To which I replied: XMP? This is supposed to be an exif-tag. In Drupal I get the message that the XMP-library is not loaded and that therefore no xmp tags are extracted. Well they may be there nevertheless of course, but the file never went through any Adobe product anyway. Also this Aaf is extracted through 'Keywords' and not through 'Subject'.
And his answer: There is also an EXIF XPKeywords tag which stores the value "Aaf". This is stored with a 2-byte Unicode encoding, so in binary it looks like zero bytes between ASCII characters. I wonder if this is the problem. If so, whatever you are using to read this tag isn't decoding it properly. With exiftool -v you should see this:
--------------------------------
Code: [Select]

| 10) XPKeywords = Aaf
| - Tag 0x9c9e (8 bytes, int8u[8] read as undef[8]):
| 11a6: 41 00 61 00 66 00 00 00 [A.a.f...]

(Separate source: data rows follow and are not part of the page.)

O 1.835 6.37 19.95
O 5.313 1.138 20.004
O 8.842 1.088 19.991
O 1.76 3.877 20.11
O 5.292 9.077 20.145
O 5.349 3.83 20.204
O 8.861 3.863 20.168
O 1.861 9.122 20.184
O 9.002 9.117 20.161
O 0.11 4.998 21.832
O 3.595 4.999 21.832
O 7.099 4.998 21.828
O 0.108 10.25 21.836
O 3.603 10.247 21.84
O 7.107 10.248 21.841
O 0.109 2.472 22.034
O 3.606 2.471 22.032
O 7.111 2.473 22.029
O 0.103 7.723 22.027
O 3.602 7.723 22.033
O 7.104 7.722 22.024
Hf 1.857 3.589 22.32
Hf 5.356 3.588 22.314
Hf 8.86 3.587 22.317
Hf 1.853 8.84 22.32
Hf 5.354 8.84 22.324
Hf 8.855 8.84 22.32
Hf 0.109 1.001 23.424
Hf 3.608 1.002 23.423
Hf 7.109 1.005 23.423
Hf 0.103 6.254 23.417
Hf 3.6 6.25 23.417
Hf 7.102 6.252 23.413
O 5.36 2.152 23.843
O 1.853 4.96 23.794
O 5.35 4.959 23.783
O 8.853 4.962 23.784
O 1.849 7.402 23.847
O 5.354 7.399 23.845
O 8.85 7.402 23.844
O 1.855 10.209 23.795
O 5.357 10.21 23.797
O 8.862 10.209 23.793
O 1.859 2.152 23.85
O 8.858 2.152 23.85

A slab (Hf24Li4Mo4O110Si24), relaxed in r2SCAN:
166
Lattice="10.5 0 0 0 10.5 0 0 0 29" pbc="T T F"
O 3.889 1.062 5.337
O 4.682 3.587 5.253
O 5.248 6.187 5.33
O 7.399 4.626 5.365
O 4.439 8.883 5.427
O 2.062 2.992 5.689
Si 5.783 4.693 5.748
O 0.279 1.008 5.769
O 9.86 3.636 5.941
Si 3.622 2.554 5.976
O 8.658 9.953 6.026
O 9.553 6.292 6.099
Si 5.192 7.603 6.125
Si 4.602 10.347 6.134
O 6.201 0.14 6.302
Si 0.587 2.57 6.261
Si 8.778 4.847 6.265
O 6.732 8.081 6.402
O 0.325 8.695 6.536
Si 10.162 10.208 6.567
Si 7.301 9.563 6.804
Si 10.303 7.266 7.19
O 5.727 4.439 7.34
O 4.367 7.405 7.495
O 3.867 2.398 7.595
O 4.069 10.345 7.679
O 8.222 4.952 7.812
O 1.017 6.368 7.806
O 0.714 2.523 7.877
O 10.142 0.188 8.121
O 9.318 7.638 8.434
O 7.586 9.566 8.407
Si 6.739 4.906 8.498
Si 4.22 1.172 8.621
Si 10.347 1.604 8.888
O 3.272 5.638 8.996
Si 4.479 6.776 8.968
O 5.993 6.214 9.117
O 9.004 2.389 9.22
Si 1.679 5.905 9.232
O 5.678 1.374 9.309
Si 8.5 8.668 9.408
O 3.209 1.246 9.82
O 6.913 3.923 9.757
O 0.946 4.714 10.099
O 1.502 7.227 10.133
O 0.7 1.251 10.2
O 4.085 7.745 10.241
Si 8.181 3.144 10.388
O 9.477 9.531 10.39
O 7.429 8.053 10.498
Si 2.092 0.625 10.74
O 2.236 9.546 10.783
Si 6.067 1.278 10.89
Si 2.63 8.001 10.981
O 7.515 1.93 11.236
O 9.114 4.191 11.184
O 6.015 10.219 11.252
Si 0.184 4.497 11.544
Si 6.836 8.922 11.749
O 5.013 2.085 11.831
O 3.489 4.573 11.851
Si 9.605 9.612 12.019
O 2.244 1.162 12.247
O 0.594 3.169 12.416
O 10.159 0.542 12.543
O 0.366 5.775 12.526
O 2.416 7.515 12.526
O 10.496 8.398 12.538
O 8.11 9.435 12.622
O 5.844 8.121 12.747
Mo 4.573 3.642 12.757
Si 0.849 1.617 12.928
O 5.983 4.595 13.034
Si 0.908 7.206 13.162
O 3.839 3.291 14.369
Li 0.237 3.453 14.432
O 0.943 1.645 14.497
O 8.904 3.667 14.546
Li 6.914 5.401 14.473
Mo 5.592 8.507 14.593
O 0.747 7.284 14.761
O 3.948 8.671 14.983
O 6.354 9.959 15.02
Li 9.962 0.671 15.208
O 1.485 4.488 15.188
O 6.481 7.105 15.371
Li 1.964 0.711 15.791
O 3.932 5.557 15.908
Mo 2.95 4.103 15.964
Mo 8.425 3.386 16.191
O 7.202 4.788 16.244
O 7.255 2.003 16.318
O 0.281 9.902 16.384
O 9.84 2.081 16.561
Hf 0.248 7.97 16.628
O 3.143 2.372 16.739
O 8.848 7.361 17.014
Hf 6.985 6.603 17.321
O 2.127 7.785 17.542
O 9.226 4.399 17.573
O 5.263 7.767 17.62
O 2.395 4.79 17.719
O 8.719 10.132 17.916
O 5.341 10.363 17.906
O 1.995 0.244 18.099
Hf 7.112 0.92 18.08
Hf 10.424 0.89 18.092
O 5.423 5.322 18.079
Hf 3.686 6.516 18.066
Hf 3.834 1.219 18.379
O 5.708 2.308 18.568
O 0.113 8.069 18.898
O 8.544 1.99 18.994
O 0.519 2.607 19.066
O 7.203 7.696 19.231
Hf 1.915 9.052 19.33
Hf 5.418 8.921 19.382
Hf 9.121 3.826 19.471
Hf 1.875 3.959 19.509
Hf 5.338 3.997 19.513
Hf 8.849 8.85 19.456
O 3.488 2.708 19.614
O 3.626 7.863 19.607
O 7.264 4.676 19.9
O 3.63 5.24 19.932
O 7.08 10.245 19.925
O 0.108 10.325 19.931
O 3.74 10.347 19.942
O 0.203 5.058 19.993
O 1.921 3.866 21.595
O 5.42 3.865 21.594
O 8.915 3.867 21.597
O 1.93 9.116 21.591
O 5.432 9.115 21.595
O 8.926 9.118 21.591
O 1.923 1.145 21.785
O 5.424 1.144 21.791
O 8.923 1.148 21.788
O 1.924 6.394 21.789
O 5.426 6.395 21.791
O 8.925 6.395 21.79
Hf 0.173 0.033 22.07
Hf 3.674 0.031 22.075
Hf 7.174 0.031 22.078
Hf 0.173 5.281 22.077
Hf 3.674 5.282 22.075
Hf 7.173 5.28 22.079
Hf 1.921 2.617 23.178
Hf 5.42 2.619 23.18
Hf 8.92 2.617 23.181
Hf 1.927 7.869 23.177
Hf 5.429 7.868 23.181
Hf 8.927 7.868 23.178
O 0.176 9.164 23.544
O 0.173 1.47 23.602
O 3.668 1.473 23.6
O 7.172 1.47 23.605
O 0.166 3.913 23.551
O 3.669 3.916 23.552
O 7.164 3.913 23.555
O 0.178 6.722 23.605
O 3.676 6.725 23.6
O 7.178 6.721 23.606
O 3.679 9.167 23.552
O 7.18 9.164 23.554

A slab (Hf24Li4Mo4O110Si24), relaxed in r2SCAN:
166
Lattice="10.5 0 0 0 10.5 0 0 0 29" pbc="T T F"
O 6.337 0.711 5.245
O 6.951 3.549 5.175
O 4.456 2.57 5.546
O 8.089 6.135 5.501
O 9.718 8.455 5.558
Si 6.037 2.273 5.686
O 7.079 8.586 5.727
O 1.895 8.942 5.709
O 0.237 0.528 5.852
Si 7.242 4.876 6.147
Si 8.378 7.651 6.093
O 2.039 2.406 6.182
O 3.613 6.975 6.237
Si 0.393 9.435 6.151
O 4.548 9.423 6.216
Si 6.135 9.835 6.166
O 5.799 5.492 6.541
Si 3.227 8.515 6.564
O 9.952 2.892 6.673
Si 0.662 1.818 6.758
Si 3.451 2.865 6.801
O 3.433 4.455 7.083
Si 4.321 5.8 7.107
O 6.229 2.314 7.284
O 8.01 4.345 7.492
O 8.595 7.397 7.68
O 6.647 10.227 7.664
O 0.296 9.447 7.764
Si 8.977 3.139 7.956
O 2.76 8.645 8.138
O 3.767 2.085 8.219
Si 6.831 1.205 8.285
O 0.946 1.65 8.369
O 8.358 1.677 8.387
O 4.397 6.359 8.603
Si 1.286 8.733 8.825
O 0.512 7.299 9.002
Si 9.372 7.264 9.105
O 9.842 3.538 9.256
O 5.963 1.463 9.63
Si 4.64 2.435 9.568
O 5.057 3.999 9.635
Si 0.348 2.356 9.668
Si 4.715 5.564 10.02
O 9.073 5.944 10.018
O 8.953 8.585 9.963
O 1.296 9.579 10.228
O 1.635 2.947 10.39
O 10.15 1.224 10.562
O 5.957 6.27 10.793
O 3.385 5.501 10.942
O 3.914 1.983 10.969
Si 0.499 0.05 11.28
O 0.813 5.309 11.402
Si 9.748 5.716 11.519
Si 2.447 2.29 11.614
Si 8.911 8.539 11.595
O 7.328 8.443 11.943
Si 2.272 5.101 12.043
O 1.657 0.929 12.124
Si 6.25 7.194 12.139
O 9.66 7.224 12.132
O 9.868 9.761 12.133
Li 5.252 1.206 12.381
O 4.801 7.857 12.372
O 2.533 3.561 12.616
O 9.024 4.781 12.599
O 4.156 10.446 12.922
O 6.84 6.308 13.343
O 2.432 6.014 13.361
Si 4.217 8.959 13.404
O 2.597 8.621 13.692
O 5.435 2.322 13.88
Li 2.475 0.263 13.958
Si 1.927 7.28 14.279
Hf 8.256 5.405 14.379
O 0.341 7.285 14.467
O 4.819 4.823 14.66
O 0.448 1.828 14.755
O 5.034 8.699 14.794
Li 3.091 5.178 15.03
Mo 5.537 3.384 15.229
O 10.148 4.599 15.296
O 7.335 3.944 15.411
O 3.382 0.152 15.723
O 8.868 0.405 15.818
O 2.171 3.746 15.785
O 2.429 6.82 15.759
O 6.256 0.439 15.862
Mo 0.504 3.031 15.937
O 8.573 6.774 15.872
Hf 0.093 6.504 16.31
Mo 4.835 9.917 16.256
O 4.546 2.895 16.655
Mo 7.954 0.385 17.21
O 9.585 2.783 17.183
O 4.564 8.334 17.344
O 0.743 8.029 17.372
O 7.412 9.165 17.474
O 1.43 2.23 17.579
O 1.343 5.37 17.698
O 3.925 5.468 17.709
O 7.082 2.006 17.771
O 6.694 5.398 17.778
Hf 2.892 3.748 17.865
Hf 2.806 7.215 17.877
O 4.982 0.159 18.009
O 9.272 5.657 18.023
Hf 7.819 7.192 17.993
Hf 7.982 3.837 18.183
O 9.316 0.399 18.521
O 2.589 9.047 18.773
O 9.21 8.077 19.11
Hf 0.166 1.974 19.195
Hf 0.553 8.951 19.224
O 4.261 3.473 19.284
Hf 5.286 5.469 19.311
Hf 5.404 1.69 19.41
Hf 0.219 5.299 19.422
Hf 4.48 9.217 19.486
O 9.426 3.626 19.605
O 4.058 7.095 19.6
O 1.512 3.715 19.7
O 6.719 7.121 19.693
Li 8.094 9.454 19.731
O 1.087 0.33 19.828
O 6.736 3.73 19.785
O 1.301 7.073 19.785
O 6.783 0.241 19.888
O 4.005 0.469 20.17
O 0.257 1.989 21.456
O 5.506 1.99 21.462
O 0.257 5.49 21.457
O 5.506 5.489 21.463
O 0.258 8.989 21.458
O 5.507 8.989 21.462
O 2.784 1.984 21.658
O 8.032 1.985 21.658
O 2.784 5.485 21.656
O 8.033 5.485 21.657
O 2.786 8.985 21.654
O 8.035 8.984 21.658
Hf 1.673 0.234 21.941
Hf 6.922 0.233 21.947
Hf 1.672 3.735 21.941
Hf 6.921 3.735 21.946
Hf 1.672 7.234 21.94
Hf 6.921 7.234 21.946
Hf 4.257 1.983 23.047
Hf 9.51 1.984 23.042
Hf 4.256 5.484 23.046
Hf 9.509 5.484 23.043
Hf 4.257 8.983 23.045
Hf 9.51 8.983 23.044
O 0.304 0.238 23.414
O 5.553 0.236 23.419
O 0.304 3.736 23.413
O 5.553 3.736 23.42
O 0.305 7.237 23.415
O 5.553 7.237 23.42
O 3.112 0.234 23.469
O 8.364 0.234 23.47
O 3.112 3.735 23.468
O 8.364 3.735 23.468
O 3.111 7.234 23.468
O 8.364 7.234 23.471

A slab (Hf24Li4Mo4O110Si24), relaxed in r2SCAN:
166
Lattice="10.5 0 0 0 10.5 0 0 0 29" pbc="T T F"
O 7.549 8.555 5.132
O 9.002 6.321 5.313
O 10.416 8.448 5.268
O 5.518 10.246 5.476
O 6.22 2.295 5.663
Si 8.935 7.883 5.673
O 3.552 1.296 5.773
O 8.865 1.651 5.856
O 2.024 6.709 5.925
O 2.268 9.375 5.885
O 0.997 1.225 6.001
O 8.237 4.099 6.123
O 0.493 4.634 6.071
Si 5.123 1.172 6.153
Si 1.264 8.144 6.172
Si 6.49 9.203 6.21
Si 9.44 5.14 6.341
Si 2.34 0.419 6.407
Si 7.66 2.62 6.375
Si 10.136 1.412 6.826
Si 1.809 5.321 6.792
O 3.163 4.462 7.094
O 5.609 8.139 7.066
O 8.773 8.165 7.281
O 7.305 10.165 7.259
O 9.89 0.076 7.705
O 0.75 8.021 7.721
O 5.156 1.197 7.791
O 9.471 5.821 7.819
O 10.246 2.674 7.855
O 2.434 0.303 8.017
O 7.465 2.416 7.979
Si 8.641 9.618 7.983
O 1.423 5.681 8.345
O 5.323 3.706 8.491
Si 4.047 4.688 8.486
O 4.529 6.225 8.497
Si 0.167 6.698 8.517
Si 5.025 7.752 8.542
Si 6.013 2.256 8.688
O 3.753 8.69 8.958
Si 3.303 10.181 9.174
Si 10.368 2.773 9.477
O 8.395 9.449 9.546
O 6.162 7.997 9.617
O 1.459 2.668 9.758
O 3.364 4.386 9.893
O 10.307 7.152 10.006
O 6.167 1.678 10.141
O 9.856 4.185 10.095
O 9.591 1.615 10.301
O 3.531 0.309 10.55
Si 7.295 8.73 10.503
Si 2.35 3.555 10.811
O 8.043 7.613 11.352
O 6.593 9.874 11.37
Si 9.623 7.261 11.507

---------------------------
Can you shed any light here?
Many thanks

theorichel’s picture

Anyway, with Exiftool I have been able to find out that the 'extending' of tags with random chunks of words is a result from the conversion of a tif to a jpg and happens with the program 'CoffeeCup'.

jphautin’s picture

Hello,

here is the point : Most of Exif Data are stored in Unicode if the language chosen is not English. The make the need to read data in unicode.
But when you use a form, the unicode is not well rendered. I do not know how to change this behavior.
For taxonomy, I have tocheck the i18n_taxonomy module.

If it is really necessary, You could create a new issue to add a settings to read/store data as unicode or plain text.

theorichel’s picture

Thank you but I have decided to just delete those distorted tags and add the correct ones manually. Some work but doable. I can live with this.

Status: Fixed » Closed (fixed)

Automatically closed - issue fixed for 2 weeks with no activity.